ECONOMIC/FINANCIAL DEVELOPMENTS

In a related matter, there are reports that the government watchdogs are concerned about these very same lending practices and are or will be tightening up the standards at Fannie Mae and Freddie Mac. As I literally heard a commerical for a 1% rate and $99 fee mortgage as I was writing this missive, I would humbly submit it is too late and they might as well leave the barn door open, as it will not make a difference.

An even more troublesome development is the stagnation of the housing markets in the other Anglo countries. Reports from Australia and the UK indicate that the housing markets there have stalled, with even some modest price declines having been registered. How long before these problems reach American shores? Once it has been popped, the housing bubble in the English-speaking countries (and yes, Virginia, there is a housing bubble) will leave these countries with a massive hangover and will likely mark a massive shift in wealth to the Asian countries, which have provided much of the liquidity for the boom. Although it will be interesting to see how it plays out in China, which has its own real estate bubble. My guess is that everyone will get hurt. But the key to getting ahead is getting hurt less. That is what happened to the US in the Great Depression and set the stage for US domination in the remainder of the 20th Century.

In the long run, these developments will be devestating for the US dollar. But in the short-term, the dollar should be bolstered as interest rates in the US rise or at least firm, while overseas rates stay low and as the economy weakens there should be increased competition for dollars required to service massive indebtedness. Of course, this will eventually lead to another "easing", where the new Fed chief tries the magic of easy money, once more. But this will likely lead to a dollar meltdown, as foreigners escape a currency with miniscule returns and little integrity. After all, they can get that at home.

Dropping bond yields are telling us something. We won't know what it is for sure until later, when we will curse ourselves for not seeing it earlier. But the standard interpretation would be that the Fed's rate increases are working, slowing the economy. Whether this leads to a recession or not only time will tell, but it would only take three or four more increases at a "measured" pace to invert the yield curve and put the odds of a recession near certainty.

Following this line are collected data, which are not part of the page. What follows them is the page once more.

{"formula": "a-InGaZnO4", "case": "O atom (bonded to 1 In, 1 Ga and 1 Zn; 3.04 Å from the defect) at an O vacancy holding one H (charge -1; as H on metal; the missing O was bonded to 2 In, 1 Ga and 1 Zn; nearest metals In at 1.6 Å, In at 2.0 Å, Zn at 2.2 Å, Ga at 3.3 Å and Ga at 3.4 Å)", "xc": "DFT (r2SCAN)", "remark": "such values missed their lab check; a learned potential made the glass; metals trap two of the electrons, and in HSE06 such forms are almost never as stable as charge +1", "¹⁷O quadrupolar coupling constant C_Q [MHz]": 4.12, "electric field gradient asymmetry parameter": 0.79}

Simulation summary

Formula	Case	Functional	Remark	Formation energy of the defect in the -1 charge state [eV]
N_O in a-InGaZnO4	on O site, pre-defect bond distances to Ga/Zn/Zn = 1.83/1.93/1.96 Å, EC − EF = 0, w.r.t. ½N2 and ½O2	HSE06	a learned potential made the glass; not checked against measurements, and a related check on crystals missed; one site in one model	3.69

Computed values

Calculations on YHf2N3 (#194) (spin-orbit: if heavy) with the Boltzmann equation for a metal (r2SCAN, scaled by Ziman's formula, with PBEsol's spin-orbit correction) yield an electron-phonon resistivity at 77 K in the Ziman approximation of 2.18 μΩ·cm.

With the Boltzmann equation for a metal (r2SCAN, scaled by Ziman's formula, with PBEsol's spin-orbit correction), we obtain for ScHfN2 (#166) an electron-phonon resistivity at 77 K in the Ziman approximation of 0.76 μΩ·cm.

With the Boltzmann equation for a metal (r2SCAN, scaled by Ziman's formula, with PBEsol's spin-orbit correction), we obtain for Hf6CN2 (#162) an electron-phonon resistivity at 77 K in the Ziman approximation of 9.01 μΩ·cm.

With the Boltzmann equation for a metal (r2SCAN, scaled by Ziman's formula, with PBEsol's spin-orbit correction), we obtain for Hf2AlC MAX phase an electron-phonon resistivity at 77 K in the Ziman approximation of 2.24 μΩ·cm.

Calculations on Hf2ZrC3 (P-3m1) with the Boltzmann equation for a metal (r2SCAN, scaled by Ziman's formula, with PBEsol's spin-orbit correction) yield an electron-phonon resistivity at 77 K in the Ziman approximation of 0.98 μΩ·cm.

Calculations on SrRhSn3 (#107) with the Boltzmann equation for a metal (r2SCAN, scaled by Ziman's formula, with PBEsol's spin-orbit correction) yield an electron-phonon resistivity at 77 K in the Ziman approximation of 5.65 μΩ·cm.

With the Boltzmann equation for a metal (r2SCAN, scaled by Ziman's formula, with PBEsol's spin-orbit correction), we obtain for ordered Ta0.5Nb2.5C2 (#12) an electron-phonon resistivity at 77 K in the Ziman approximation of 3.71 μΩ·cm.

Calculations on BiIn4Te3 (#139) with the Boltzmann equation for a metal (r2SCAN, scaled by Ziman's formula, with PBEsol's spin-orbit correction) yield an electron-phonon resistivity at 77 K in the Ziman approximation of 5.45 μΩ·cm.

Calculations on L12 YPt3 with the Boltzmann equation for a metal (r2SCAN, scaled by Ziman's formula, with PBEsol's spin-orbit correction) yield an electron-phonon resistivity at 77 K in the Ziman approximation of 3.48 μΩ·cm.

With the Boltzmann equation for a metal (r2SCAN, scaled by Ziman's formula, with PBEsol's spin-orbit correction), we obtain for ZrTa4N (I4/mmm) (spin-orbit: if heavy) an electron-phonon resistivity at 77 K in the Ziman approximation of 4.35 μΩ·cm.

With the Boltzmann equation for a metal (r2SCAN, scaled by Ziman's formula, with PBEsol's spin-orbit correction), we obtain for PtAs (#164) an electron-phonon resistivity at 77 K in the Ziman approximation of 1.95 μΩ·cm.

With the Boltzmann equation for a metal (r2SCAN, scaled by Ziman's formula, with PBEsol's spin-orbit correction), we obtain for Ti2MoAu (#123) an electron-phonon resistivity at 77 K in the Ziman approximation of 5.76 μΩ·cm.

Calculations on TaNbW (#42) with the Boltzmann equation for a metal (r2SCAN, scaled by Ziman's formula, with PBEsol's spin-orbit correction) yield an electron-phonon resistivity at 77 K in the Ziman approximation of 1.81 μΩ·cm.

With the Boltzmann equation for a metal (r2SCAN, scaled by Ziman's formula, with PBEsol's spin-orbit correction), we obtain for TaNbSe (P4/nmm) an electron-phonon resistivity at 77 K in the Ziman approximation of 17.35 μΩ·cm.

With the Boltzmann equation for a metal (r2SCAN, scaled by Ziman's formula, with PBEsol's spin-orbit correction), we obtain for Heusler Cu2HfAl an electron-phonon resistivity at 77 K in the Ziman approximation of 2.48 μΩ·cm.

Calculations on Cu3SbSe4 (I-42m) with the Boltzmann equation for a metal (r2SCAN, scaled by Ziman's formula, with PBEsol's spin-orbit correction) yield an electron-phonon resistivity at 77 K in the Ziman approximation of 15.94 μΩ·cm.

With the Boltzmann equation for a metal (r2SCAN, scaled by Ziman's formula, with PBEsol's spin-orbit correction), we obtain for YHfPt6 (#123) an electron-phonon resistivity at 77 K in the Ziman approximation of 3.48 μΩ·cm.

With the Boltzmann equation for a metal (r2SCAN, scaled by Ziman's formula, with PBEsol's spin-orbit correction), we obtain for Hf3C2N (#164) (spin-orbit: if heavy) an electron-phonon resistivity at 77 K in the Ziman approximation of 0.94 μΩ·cm.

With the Boltzmann equation for a metal (r2SCAN, scaled by Ziman's formula, with PBEsol's spin-orbit correction), we obtain for HfZr2C3 (#164) an electron-phonon resistivity at 77 K in the Ziman approximation of 0.93 μΩ·cm.

With the Boltzmann equation for a metal (r2SCAN, scaled by Ziman's formula, with PBEsol's spin-orbit correction), we obtain for MgPt7 (#225) an electron-phonon resistivity at 77 K in the Ziman approximation of 3.26 μΩ·cm.

With the Boltzmann equation for a metal (r2SCAN, scaled by Ziman's formula, with PBEsol's spin-orbit correction), we obtain for Au3Cd (#221) an electron-phonon resistivity at 77 K in the Ziman approximation of 1.80 μΩ·cm.

With the Boltzmann equation for a metal (r2SCAN, scaled by Ziman's formula, with PBEsol's spin-orbit correction), we obtain for ScHf (Pmma) (spin-orbit: if heavy) an electron-phonon resistivity at 77 K in the Ziman approximation of 13.93 μΩ·cm.

Calculations on ScHf2N3 (#164) with the Boltzmann equation for a metal (r2SCAN, scaled by Ziman's formula, with PBEsol's spin-orbit correction) yield an electron-phonon resistivity at 77 K in the Ziman approximation of 1.57 μΩ·cm.

Calculations on Ti2NbBi (P4/mmm) with the Boltzmann equation for a metal (r2SCAN, scaled by Ziman's formula, with PBEsol's spin-orbit correction) yield an electron-phonon resistivity at 77 K in the Ziman approximation of 4.54 μΩ·cm.

Calculations on La3BiO (#221) with the Boltzmann equation for a metal (r2SCAN, scaled by Ziman's formula, with PBEsol's spin-orbit correction) yield an electron-phonon resistivity at 77 K in the Ziman approximation of 13.90 μΩ·cm.

Calculations on hafnium dodecaboride (#225) with the Boltzmann equation for a metal (r2SCAN, scaled by Ziman's formula, with PBEsol's spin-orbit correction) yield an electron-phonon resistivity at 77 K in the Ziman approximation of 5.81 μΩ·cm.

Calculations on YZrPt6 (#123) with the Boltzmann equation for a metal (r2SCAN, scaled by Ziman's formula, with PBEsol's spin-orbit correction) yield an electron-phonon resistivity at 77 K in the Ziman approximation of 3.23 μΩ·cm.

According to DFT (r2SCAN), orthorhombic ThMo2SiC [Cmcm] has an E_form of -0.50 eV/atom.
According to DFT (r2SCAN), monoclinic Al2HfO5 [P2/m] (remark: without LO-TO splitting) has a maximum zone-center phonon frequency (no LO-TO splitting) of 1114 1/cm.
At the HSE06+D3 level, rhombohedral ordered In0.5Ga0.5Te [R3m] shows a computed energy gap of 0.68 eV.
According to Boltzmann transport with scattering in proportion to the density of states (r2SCAN's bands fitted to HSE06's, with spin-orbit coupling), tetragonal Sr2PdH4 [I4/mmm] (temperature: 600, bands: hse06, doping: 20) has a Seebeck coefficient at 600 K and an electron concentration of 10²⁰ cm⁻³ with a scattering rate proportional to the density of states of -278 μV K⁻¹ and a Seebeck coefficient α at 600 K for 10²⁰ cm⁻³ hole doping with relaxation time τ ∝ 1/DOS of 208 μV K⁻¹.
At the DFT-PBEsol level, trigonal SbTe2 [P-3m1] (wavelength: 250, thickness: 10) shows a lowest principal plasma energy of 7.31 eV, a ratio of the second-largest to the largest principal plasma energy of 0.85, a reflectance (250 nm) of 44 %, a −ε′/ε″ (250 nm) of 0.91, a lightness L* of 94 and a colour coordinate a* of 0.00.
According to r2SCAN+rVV10, tetragonal SrLaNbO4 [I4mm] has a maximum local moment m_max of 0.53 Bohr magnetons, a μ_0M of 0.00 T, an abs(P(E_F)) of 0.0 % and an energy advantage of parallel spin alignment over the best alternative arrangement of -19 meV per magnetic atom.
According to r2SCAN+rVV10, NiAs-type PtSb [P63/mmc] has an E_form of -0.42 eV/atom. Experimentally, it has a formation enthalpy of -105 kJ/mol (298.15 K, direct synthesis calorimetry).
According to DFT (r2SCAN), cubic CaSc2O4 (calcium scandate) [Fd-3m] has a net spin moment of 0.00 μB/atom.
According to r2SCAN+rVV10 with independent particles and HSE06's gap, at 589 nm, CsSbS2 [C2/c] (gap: HSE06, wavelength: 589, thickness: 500) has a refractive index at 589 nm (for photon energies below the direct gap) of 2.41 and a double refraction at 589 nm (if that is longer than the direct-gap wavelength) of 0.700.
At the r2SCAN+rVV10 level, PbF2 [P-3m1] shows a mass density of 8.11 g/cm^3, a ΔE vs. competing phases of 185 meV per atom and an E_coh of 4.03 eV/atom. Experimentally, PbF2 (phase not stated) has a density of 8.445 g/cm³ (298 K) and a cohesive energy of 3.51 eV per atom (heats of formation).
According to DFT (r2SCAN), orthorhombic AgTcO4 (silver pertechnetate) [Pmn21] has an atomic volume of 15.3 Å^3/atom. Experiment gives AgTcO4 (I41/a) a volume of 13.84 Å³/atom (100 K, diffraction).
At the r2SCAN+rVV10 level, rhombohedral ordered SnI1.5Br0.5 [R-3m] shows an atomic volume of 39.5 Å^3/atom.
Calculated properties

The band of the skeletal bend at CH bonded to two C (mixed with the skeletal bend at C bonded to two C and Si; the 3rd highest in wavenumber of 3 such; one mode per cell) at the reacting site after the step O-H* + SiPh(OMe)3 → O-SiPh(OMe)2* + MeOH on amorphous SiO2 surface with 4.1 OH groups per nm² (A_cell = 1.5 nm²) was studied in rev-vdW-DF2 (remark: such values missed their lab check in r2SCAN+rVV10; one small patch, and a learned potential made the glass; the product may have lower forms), where its harmonic frequency equals 385 cm⁻¹.

The band of the bend of CH bonded to two C and Ru (mixed with the C-C stretch of CH bonded to two C and Ru; the 3rd highest in wavenumber of 6 such; 2 modes per cell) at the reacting site after the step Si-H* + RuCp2 → Si-Ru(C5H5)* + CpH on Si(100)-(2×1), with one H on each dimer atom (1.2 nm² cell) was studied in rev-vdW-DF2 (remark: the product may have lower forms), where its intensity-weighted mean harmonic frequency equals 1037 cm⁻¹.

Even at today's yields, the carry trade which banks and hedge funds have been taking advantage of for the past few years is becoming less and less profitable, day by day. So even if the Fed stopped hiking today, the bond market may do the work for it anyway, by lowering long-term yields enough to reduce the spread to unprofitable levels.

STOCK MARKET

There has been some discussion of the old adage, "Sell in May and go away", recently. But my take on it is a little different. In a world in which everything has been turned on its head, looking at developments while standing on one's own head may be the best strategy. In the case of the stock market, since it is my belief that we are witnessing a cyclical rally in the midst of a secular bear market, we should expect some of the typical behavior of the market to change. Since typically, the market is choppy or corrects during the late spring/summer months in a bull market environment, we should not be surprised to see stocks firm during these months in a secular bear environment. This is what I believe is happening right now. But beware, as this rally will not last forever. It is my belief that the rally has only a few weeks left before the secular bear trend reasserts itself. Then the two year plus rally from Oct 2002 or March 2003, however you would like to count it , will be over and the bear will return with a vengance. A return to 1633 on the Nasdaq 100 is quite possible and it is quite possible that would be an excellent selling level that will not be seen for many years after. The smart money is aware that we are in a "blow-off" phase of the speculative mania which has gripped this country for the last ten years and those who are wise will take these next few weeks to prepare for the mania to end. The harsh daylight of reality will be a sobering experience for Americans who do not take the time to prepare for the end of the ninth inning.